Eliezer Vigdarovich, a well-connected and well-known figure in the Gur Hasidic community, is facing an array of serious criminal charges in an affair that some in the district attorney’s office describe as “straight out of a Hollywood script.”
The amended indictment filed on Monday in Jerusalem District Court alleges that for the last few years, Vigdarovich has blackmailed by means of threats, engaged in aggravated assault, fabricated evidence, supplied drugs, kidnapped for the purpose of imprisonment and other serious crimes.
The schemes were orchestrated with the aim of incriminating an innocent couple in order to keep the woman away from her nine children (a goal that has so far been accomplished).
In December 2015, an Israeli couple was arrested at the airport in Boryspil, Ukraine, as they prepared to board a flight home, after a commercial quantity of marijuana, nearly 700 grams, was discovered in their luggage. The man, P., and the woman, H., were arrested and charged with drug possession and attempted drug smuggling.
Their trial is still ongoing in Ukraine.
Immediately after their arrest, suspicions were raised in the Gur community that they had been set up. An indictment was brought against Vigdarovich on Tuesday.
He is alleged to have planted the drugs on the couple in order to trap them outside of Israel and prevent the woman from having contact with her children.
Erez Padan, an assistant Jerusalem district attorney, tweeted: “One of the most difficult and convoluted cases we have dealt with this year culminated in an indictment today. Like a Hollywood script.”
H., a mother of nine, divorced her husband in September 2015. Even after the divorce proceedings were concluded, she and her husband continued to fight in the rabbinical court over custody for some of their nine children. Various people from the Gur community who also wished to sever her connection to the children also became involved.
Following the divorce, H., expressed her desire to marry P., a divorcé who had provided marriage counseling to her and her ex-husband while they were still married.
For a long time, members of the Gur community meddled in the family conflict. According to the indictment, they first pressured H. Then Vigdarovich himself pressured P. to leave H., even paying people to beat him up (one of the two attackers was also named in the charge sheet).

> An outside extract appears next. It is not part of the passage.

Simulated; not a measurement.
{"formula": "V3Sb(PO4)4", "space_group": "Pm", "property": "relaxed structure and formation energy", "method": {"name": "r²SCAN+U (U = 1 eV on V)", "program": "dft", "known_error": "On oxides and halides with a U in our tests, it missed measured formation enthalpies by 0.03 eV per atom and volumes by 1% on average. Its competing phases and elements may have used one too. Put on one zero, their energies agreed within 0.13 meV per atom in nine of ten, but about one magnetic run in fifty ended in another state."}, "notes": ["A learned potential took the relaxation's first steps, and DFT finished it. No distortion of lower symmetry was looked for, except any that an order of spins or orbitals brings, so the crystal may be unstable against one.", "The values with spin–orbit coupling rest on a further run, with no atom moved and the spins started along c. All the others leave it out.", "The hull is built from a list of measured and predicted phases of these elements, in the same method. Most of those were relaxed by a learned potential and then loosely by DFT, which in a few left the potential's cell as it was.", "The energies of the metals with a U, and of O₂, F₂ and Cl₂, each have a shift that is fitted to measured formation enthalpies.", "A label such as V1 counts that element's sites, in the structure's order.", "The formation energy is relative to V's fitted energy, rhombohedral Sb, black P (measured enthalpies usually start from red P or else from white P, which lies higher) and O₂'s fitted energy.", "In our tests on oxides, the gap in r²SCAN with a U missed measured ones by 0.5 eV on average, and was about as often too wide as too narrow.", "r²SCAN+U can choose the wrong magnetic order, or give one to a crystal that really has none."], "caution": "Some of these results are doubtful; see the notes after them.", "values": {"formation_energy_eV_per_atom": -2.375, "energy_above_hull_meV_per_atom": 86, "band_gap_eV": 1.24, "gap_is_direct": false, "least_direct_gap_eV": 1.32, "density_g_per_cm3": 3.64, "volume_Å3_per_atom": 12.43, "magnetic_order": "ferromagnetic", "kind_of_order_is_decided_in_this_method": false, "net_moment_μB_per_formula_unit": 6.0, "formation_energy_with_spin_orbit_eV_per_atom": -2.373, "band_gap_with_spin_orbit_eV": 1.23, "dimensions_of_bonding": 3, "is_polar": true, "nearest_neighbours_Å": {"P–O": 1.5, "V–O": 1.92, "Sb–O": 2.07}, "neighbours": {"V1 and V2": "6 O at 1.93 to 2.15 Å", "V3": "6 O at 1.92 to 2.10 Å [VO₆ octahedron, angles 70 to 110°]", "Sb": "6 O (4 at 2.07 to 2.21 and 2 at 2.54 Å)", "P1, P2, P3 and P4": "4 O at 1.50 to 1.60 Å", "O1, O2, O3, O4, O6 and O8": "1 P at 1.50 to 1.52 Å and 1 V at 1.92 to 2.11 Å (P–O–V 134 to 159°)", "O5 and O7": "1 P at 1.50 to 1.52 Å and 1 Sb at 2.07 to 2.15 Å (P–O–Sb 134 to 151°)", "O9 and O12": "1 P at 1.57 to 1.58 Å and 2 V at 2.06 to 2.11 Å", "O10": "1 P at 1.56 Å, 1 V at 1.94 Å (P–O–V 132°) and 1 Sb at 2.54 Å", "O11": "1 P at 1.60 Å, 1 V at 2.15 Å and 1 Sb at 2.21 Å"}, "shortest_distances_of_other_pairs_Å": {"V–V": 3.83, "V–Sb": 3.85}, "lowest_mixture_of_other_formulas": [{"formula": "VPO4", "space_group": "Cmcm", "share_of_atoms": 0.75, "formation_energy_eV_per_atom": -2.574, "structure_is_from": "the Materials Project"}, {"formula": "SbPO4", "space_group": "P2_1/m", "share_of_atoms": 0.25, "formation_energy_eV_per_atom": -2.124, "structure_is_from": "the Materials Project"}], "energy_above_that_mixture_meV_per_atom": 86}, "structure": {"cell": {"a": 4.932, "b": 5.811, "c": 10.442, "beta": 85.66}, "sites": [["V", "1a", 0, 0, 0], ["V", "1a", 0.4346, 0, 0.5299], ["V", "1b", 0.508, 0.5, 0.9619], ["Sb", "1b", 0.9578, 0.5, 0.4566], ["P", "1a", 0.5883, 0, 0.8315], ["P", "1a", 0.8806, 0, 0.3366], ["P", "1b", 0.0489, 0.5, 0.1178], ["P", "1b", 0.4065, 0.5, 0.659], ["O", "1a", 0.1632, 0, 0.3834], ["O", "1a", 0.2815, 0, 0.8608], ["O", "1a", 0.6608, 0, 0.6883], ["O", "1a", 0.8667, 0, 0.1926], ["O", "1b", 0.0998, 0.5, 0.2573], ["O", "1b", 0.3388, 0.5, 0.8015], ["O", "1b", 0.7122, 0.5, 0.6268], ["O", "1b", 0.7494, 0.5, 0.0975], ["O", "2c", 0.2048, 0.2952, 0.0476], ["O", "2c", 0.278, 0.2871, 0.5953], ["O", "2c", 0.7067, 0.2027, 0.4056], ["O", "2c", 0.7266, 0.2032, 0.9033]], "relaxed_in": "r²SCAN+U (U = 1 eV on V)", "before_relaxation": {"source": "a calculated one from the Materials Project", "space_group": "Pm", "cell": {"a": 5.033, "b": 6.041, "c": 10.317, "beta": 90.09}, "sites": [["V", "1a", 0, 0, 0], ["V", "1a", 0.444, 0, 0.5133], ["V", "1b", 0.5047, 0.5, 0.9624], ["Sb", "1b", 0.9504, 0.5, 0.4577], ["P", "1a", 0.562, 0, 0.8343], ["P", "1a", 0.8661, 0, 0.3314], ["P", "1b", 0.0714, 0.5, 0.1215], ["P", "1b", 0.4065, 0.5, 0.6475], ["O", "1a", 0.1513, 0, 0.3823], ["O", "1a", 0.2635, 0, 0.8598], ["O", "1a", 0.6161, 0, 0.6883], ["O", "1a", 0.8565, 0, 0.1842], ["O", "1b", 0.1468, 0.5, 0.2636], ["O", "1b", 0.3381, 0.5, 0.791], ["O", "1b", 0.7079, 0.5, 0.6285], ["O", "1b", 0.7711, 0.5, 0.1007], ["O", "2c", 0.2104, 0.2995, 0.0486], ["O", "2c", 0.2704, 0.2976, 0.5764], ["O", "2c", 0.7002, 0.1959, 0.3958], ["O", "2c", 0.7096, 0.198, 0.906]]}}, "notes_on_the_results": {"notes": ["Another state ties with parallel spins, which are shown by convention.", "Through their 6 O, V1 and V3 each share an edge with 1 P, and corners with 4 V (V–O–V 131 to 136°) and 4 P. Through its 6 O, V2 shares an edge with 1 P, and corners with 4 Sb and 4 P. Through its 6 O, Sb shares an edge with 1 P, and corners with 4 V and 4 P. Through its 4 O, each P shares edges with 0 to 1 V and 0 to 1 Sb, and corners with 2 to 4 V and 0 to 2 Sb.", "No other structure of this formula was found to lie lower.", "The magnetic order is undecided, since the lowest states are too close to rank with confidence.", "Occupations of the d shells' natural orbitals, out of 1 for each spin, with U = 1 eV on V: V1, majority 0.99 × 2, 0.22, 0.21, 0.16 and minority 0.18, 0.17, 0.11, 0.06 × 2; V2, majority 0.99 × 2, 0.23, 0.20, 0.15 and minority 0.18 × 2, 0.11, 0.06 × 2; V3, majority 0.99, 0.98, 0.23, 0.20, 0.16 and minority 0.20, 0.17, 0.10, 0.07, 0.06.", "The electrons with a U may settle in several states, and this is the lowest that a search found in this cell.", "The band gap is indirect, from a point near k = (0, 0.33, 0.33) to the zone-boundary point k = (0.5, 0, 0). Both edges of the gap belong to the majority spin. The least direct gap within one spin lies at the zone-boundary point k = (0, 0, 0.5). Here k is in the reciprocal axes of the conventional cell."]}, "run_times": {"relaxation_and_ground_state": ["The learned potential PET-OMat, first guess at the structure, which DFT may not use (24 atoms): 12 s on 4 vCPUs (Intel Xeon).", "r²SCAN+U single point, 13 runs (24 atoms): from 10 s (16 k-points, spin-polarised, light settings) to 51 s (36 k-points, spin-polarised) on 4 vCPUs (AMD EPYC), summing to 6.2 min.", "r²SCAN+U single point, 27 runs (spin-polarised): from 17 s (24 atoms, 40 k-points, light settings) to 85 s (96 atoms, 10 k-points, light settings) on 16 vCPUs (AMD EPYC), summing to 14 min.", "r²SCAN+U search for the lowest filling of the orbitals, 2 runs (24 atoms, spin-polarised, light settings): 21 s (12 k-points) and 3.5 min (8 k-points) on 4 vCPUs (AMD EPYC).", "r²SCAN+U relaxation (24 atoms, 36 k-points, spin-polarised, 11 steps): 59 s on 16 vCPUs (AMD EPYC).", "r²SCAN+U single point with band energies, 4 runs (24 atoms, spin-polarised): from 20 s (24 k-points, bands at 19 k-points) to 63 s (128 k-points, bands at 94 k-points) on 16 vCPUs (AMD EPYC), summing to 2.4 min.", "r²SCAN+U+SOC single point with band energies (24 atoms, 24 k-points, bands at 19 k-points): 2.5 min on 16 vCPUs (AMD EPYC).", "Together these used 5.9 vCPU-hours."]}}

Vigdarovich was allegedly involved in later attempts to get P. and H. to marry, with the thought that it would then be easier to separate her from her children.
In one instance, Vigdarovich flew P. to Switzerland. Two thugs hired by Vigdarovich took him to an apartment, beat him, handcuffed him and threatened to kill him using a fake gun. Vigdarovich came to the apartment and issued P. a series of demands, including ordering him to make sure that H. surrenders custody of her children.
At P.’s request, H. flew to Italy meet him and Vigdarovich in order to discuss the conditions.
After the couple refused his proposal that they remain abroad for a year, Vigdarovich was still able to convince P. to look into a job offer in Uman, Ukraine.
The couple flew there, but when Vigdarovich learned that the job wasn’t going to pan out and they were planning to return, he came up with the plan to plant drugs in their luggage.
“The plot was to plant the drugs so that they would easily discovered during the expected security check at the Boryspil Airport near Kiev, before their return flight to Israel… in order to incriminate them and get them arrested for a long period of time, so they would be unable to return to Israel for many years,” says the indictment.
The plot was carried out with the aid of locals whose identities are unknown to the prosecutors, Chen Bar Shalom and Aviad Dwek.
Vigdarovich was arrested last September.
The indictment states that he gave various false statements under questioning. At one point he signed a state’s witness agreement, promising to obtain recordings and evidence against the people who placed the drugs in H. and P.’s luggage and lead the police to them.
In wake of that agreement, he was released to house arrest, which he took advantage of to “mislead the police detectives and to obstruct the investigation with the intent of… disrupting the investigation, obscuring evidence and avoid having to go to trial for his role in the plot to plant drugs on the couple and get them imprisoned.”